Topological edge flows drive macroscopic re-organization in magnetic colloids

TL;DR

This paper introduces a topological framework to understand how edge flows in magnetic colloids drive large-scale reorganization, revealing protected flows and shear stress effects that influence cluster dynamics.

Contribution

The study presents a novel topological approach to predict protected edge flows in magnetic colloids, linking topology to non-equilibrium dynamics and system reorganization.

Findings

Edge flows are topologically protected despite thermal motion.

Shear stress from edge flows causes global rotation of clusters.

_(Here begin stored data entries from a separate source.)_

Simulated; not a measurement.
{"formula": "Y2RuIr", "space_group": "P4/mmm", "property": "orbital make-up of the electronic states", "method": {"name": "r²SCAN, with Löwdin's projections of the states", "program": "our DFT code", "known_error": "In our tests on 61 crystals, our DFT code and VASP agreed within 0.05 eV on a centre and 1 point on a share nine times in ten, but another choice of orbitals often changes a share by 10 to 60% of itself, and typically moves a centre by 0.1 eV, or by 0.3 for an early metal's d and 0.7 for a metal's p."}, "notes": ["Our DFT code projects the states on free atoms' orbitals, made orthogonal by Löwdin's method, and our own script averages over energy, so counts and shares are approximate.", "A shell's centre is the mean energy of the middle 80% of its filled states, over all its element's atoms, and its marks are the means around their 10% and 90% points. Its count includes its share of the bonds, so a formally empty shell has one too.", "Energies are from the Fermi level, and states are counted down to −12 eV, or −17 for Y 4d. A shell may have gaps between its marks, so its centre is a mean and needn't be a level. Weight in a distant band can pull a mark far out, and the centre too.", "Densities of states are of both spins, and are converged to about 5%, except beside narrow peaks and in dips. Those at the Fermi level are averaged over about 0.1 eV, so beside a steep edge they take in its tail.", "The rest of the states lies in shells that aren't named, such as most elements' outer s, or in no orbital, as between the atoms. Most metals' empty p shells aren't projected on, so their neighbours' counts and shares take in part of that weight.", "The d shell of Y is wide enough to take in part of the neighbours' states, so its weight in the filled states and at the Fermi level can be too high.", "These states are calculated without spin–orbit coupling, which would split Ir 5d."], "caution": "The crystal's structure or ground state is in some doubt; see the notes after the results.", "values": {"filled_shells": {"Y 4d": {"electrons_per_atom": 2.1, "centre_eV": -2.17, "lower_mark_eV": -3.8, "upper_mark_eV": -0.6}, "Ru 4d": {"electrons_per_atom": 7.5, "centre_eV": -1.39, "lower_mark_eV": -2.7, "upper_mark_eV": -0.6}, "Ir 5d": {"electrons_per_atom": 8.1, "centre_eV": -2.4, "lower_mark_eV": -3.4, "upper_mark_eV": -1.1}}, "states_at_the_fermi_level_per_eV_per_atom": 0.44, "mean_states_per_eV_per_atom_in_ranges_from_the_fermi_level": {"−1.5 to 0 eV": 1.31, "−0.3 to 0 eV": 0.52, "0 to 0.3 eV": 0.43, "0 to 1.5 eV": 0.38}, "shares_at_the_fermi_level_percent": {"Y 4d": 30, "Ir 5d": 25, "Ru 4d": 24, "the rest": 21}, "states_at_the_fermi_level_per_eV_per_atom_of_its_element": {"Y 4d": 0.27, "Ru 4d": 0.43, "Ir 5d": 0.44}}, "structure": {"cell": {"a": 3.407, "c": 6.788}, "sites": [["Y", "2g", 0, 0, 0.2477], ["Ru", "1c", 0.5, 0.5, 0], ["Ir", "1d", 0.5, 0.5, 0.5]], "relaxed_in": "r²SCAN", "starting_structure": "a calculated one from the Alexandria database"}, "ground_state": {"method": "r²SCAN", "program": "our DFT code", "energy_above_hull_meV_per_atom": 52, "magnetic_order": "none"}, "notes_on_the_results": {"notes": ["Within 1.5 eV of the Fermi level the density of states, per eV and atom and averaged over about 0.1 eV, is highest (1.94) at −1.15 eV. Within 1.5 eV of the Fermi level it is lowest (0.21) at +0.70 eV.", "The remaining notes are on the crystal's structure and ground state.", "Another structure of this formula, one from the Materials Project in space group Fm-3m, lies 21 meV per atom below the crystal."]}, "run_times": {"this_property": ["Our DFT code, r²SCAN single point with density of states (4 atoms, 600 k-points, 3,610-point k-mesh for the density of states): 36 s on 4 vCPUs (Intel Xeon)."]}}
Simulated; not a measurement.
{"formula": "Y5Sb4Te", "space_group": "I4/mmm", "property": "Mössbauer parameters", "of": {"nucleus": "121Sb"}, "method": {"name": "r²SCAN+rVV10", "program": "dft", "known_error": "In our tests its isomer shifts missed 16 measured ones by 0.5 mm/s on average, and its quadrupole couplings missed 83 measured ones of various elements, three of them Sb's, by 10% in the median."}, "notes": ["The parameters are for atoms at rest. Velocities are for the γ ray of 37.13 keV. The coupling is eQVzz, for the ground level's tabulated quadrupole moment Q of −543 mb (Stone, IAEA, INDC(NDS)-0833, 2021). A site's number counts its element's sites in the structure's order.", "The isomer shift is against InSb, from the density at the nucleus by a straight line that is fitted to the measured shifts of 16 sites. In our tests that line put InSb itself at +0.47 mm/s, and not at zero. How well it ranks similar crystals hasn't been tested.", "Spin–orbit coupling is left out, which can move the gradients at and beside Sb and Te. In our tests it moved some heavy elements' by next to nothing, and Bi's in Bi₂Se₃ by over half."], "caution": "Some of these results are doubtful; see the notes after them.", "values": {"sites": {"Sb1": {"isomer_shift_mm_per_s": 1.58, "quadrupole_coupling_mm_per_s": -0.12, "Vzz_1e21_V_per_m2": 0.27, "asymmetry": 0, "Vzz_axis": "along c (towards a neighbouring Y)"}, "Sb2": {"isomer_shift_mm_per_s": 1.54, "quadrupole_coupling_mm_per_s": 0.61, "Vzz_1e21_V_per_m2": -1.38, "asymmetry": 0, "Vzz_axis": "along c (towards a neighbouring Y)"}}, "mean_isomer_shift_mm_per_s": 1.56}, "structure": {"cell": {"a": 4.366, "c": 30.872}, "sites": [["Y", "2a", 0, 0, 0], ["Y", "4e", 0, 0, 0.2], ["Y", "4e", 0, 0, 0.3978], ["Sb", "4e", 0, 0, 0.0989], ["Sb", "4e", 0, 0, 0.2996], ["Te", "2b", 0, 0, 0.5]], "relaxed_in": "r²SCAN+rVV10", "starting_structure": "a calculated one from the Alexandria database"}, "ground_state": {"method": "r²SCAN+rVV10", "program": "dft", "energy_above_hull_meV_per_atom": 12, "magnetic_order": "none"}, "notes_on_the_results": {"notes": ["At Sb1, a coarser mesh of k-points changes the quadrupole coupling by 0.01 mm/s.", "By Löwdin's projections, Sb1's valence shell holds 1.53 s and 4.04 p electrons, of which the p orbital along the axis of Vzz holds 1.35 electrons, and the two across it 1.35 each on average; Sb2's valence shell holds 1.52 s and 4.01 p electrons, of which the p orbital along the axis of Vzz holds 1.34 electrons, and the two across it 1.33 each on average. These counts move charge from anions to cations, so they compare only between sites with like neighbours, and to about 0.03 electron. In our tests an imbalance of under 0.2 electron followed the gradient poorly. In a few test crystals an s electron was worth about −19 mm/s of shift, and a p electron +1.", "The remaining notes are on the crystal's structure and ground state.", "Another structure of this formula, one built by analogy with a form of Y₅Bi₄Te, in space group I4/m, lies 11 meV per atom below the crystal."]}, "run_times": {"this_property": ["r²SCAN+rVV10 single point with electric field gradients, 2 runs (10 atoms): 9 s (675 k-points) and 20 s (1,600 k-points) on 16 vCPUs.", "r²SCAN+rVV10 single point (10 atoms, 288 k-points): 65 s on 4 vCPUs (Intel Xeon).", "Together these used 12 vCPU-minutes."]}}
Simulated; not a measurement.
{"formula": "Zr", "space_group": "P6_3/mmc", "property": "relaxed structure and ground state", "method": {"name": "LDA", "program": "dft", "in_general": "The crystal is relaxed with density functional theory in a plane-wave PAW code, using LDA, the local density approximation, with spin. DFT starts from a learned potential's guess (PET-MAD or PET-OMat) where that lies near the starting structure, and from the starting structure too where the guess goes far. A few collinear magnetic orders are tried wherever a moment survives, and the relaxation keeps the starting symmetry unless such an order lowers it. All this is at 0 K, for perfectly ordered crystals, without zero-point energy, spin–orbit coupling, a Hubbard U or long-range dispersion forces."}, "values": {"volume_Å3_per_atom": 21.79, "density_g_per_cm3": 6.95, "formation_energy_eV_per_atom": 0.015, "band_gap_eV": 0.0, "magnetic_order": "none"}, "structure": {"cell": {"a": 3.146, "c": 5.085}, "sites": [["Zr", "2c", "1/3", "2/3", 0.25]], "relaxed_in": "LDA", "starting_structure": "a measured one from the Crystallography Open Database", "before_relaxation": {"space_group": "P6_3/mmc", "cell": {"a": 3.232, "c": 5.147}, "sites": [["Zr", "2c", "1/3", "2/3", 0.25]]}}, "measured": ["Measured at an unlisted temperature: a = 3.232 Å and c = 5.147 Å (Wyckoff, Crystal Structures, volume 1, 1963; COD 9008523). The relaxed volume is 6.4% smaller."], "notes_on_the_results": {"notes": ["Relaxed Zr: space group P6_3/mmc, 2 atoms in the primitive cell, 21.79 Å³ per atom, 6.95 g/cm³", "Neighbours: Zr has 12 Zr (6 at 3.12 and 6 at 3.15 Å) [anticuboctahedron].", "Formation energy: 0.015 eV per atom, from ω-Zr (space group P6/mmm; LDA puts this form 15 meV per atom lower than hcp Zr).", "Magnetism: no moments. No lower state came from starting with parallel or opposed spins.", "Band gap (LDA): none, so it is a metal. The density of states at the Fermi level, averaged over about 0.1 eV, is 1.04 per eV per atom."]}, "run_times": {"this_calculation": ["LDA single point, 7 runs: from 1 s (2 atoms, 1,521 k-points, light settings) to 8 s (4 atoms, 882 k-points, spin-polarised, light settings) on 4 vCPUs (AMD EPYC), summing to 26 s.", "LDA relaxation, 2 runs (2 atoms): 10 s (2,560 k-points, 6 steps) and 15 s (5,733 k-points, 5 steps) on 4 vCPUs (AMD EPYC).", "LDA single point with band energies (2 atoms, 1,176 k-points, bands at 356 k-points): 2 s on 4 vCPUs (AMD EPYC).", "Together these used 3.5 vCPU-minutes."]}}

Experimental validation with super-paramagnetic colloids confirms theoretical predictions.

Abstract

Magnetic colloids can be driven with time-varying fields to form clusters and voids that re-organize over vastly different timescales. However, the driving force behind these non-equilibrium dynamics is not well-understood. Here, we introduce a topological framework that predicts protected edge flows despite strong thermal motion. Notably, these edge flows produce shear stress that creates global rotation of clusters but not of voids. We verify this theory experimentally using micron-sized super-paramagnetic colloids to demonstrate these emergent physical predictions and show how they drive system re-organization differentially at long timescales. Our results elucidate fundamental principles that shape and control non-equilibrium colloidal aggregates.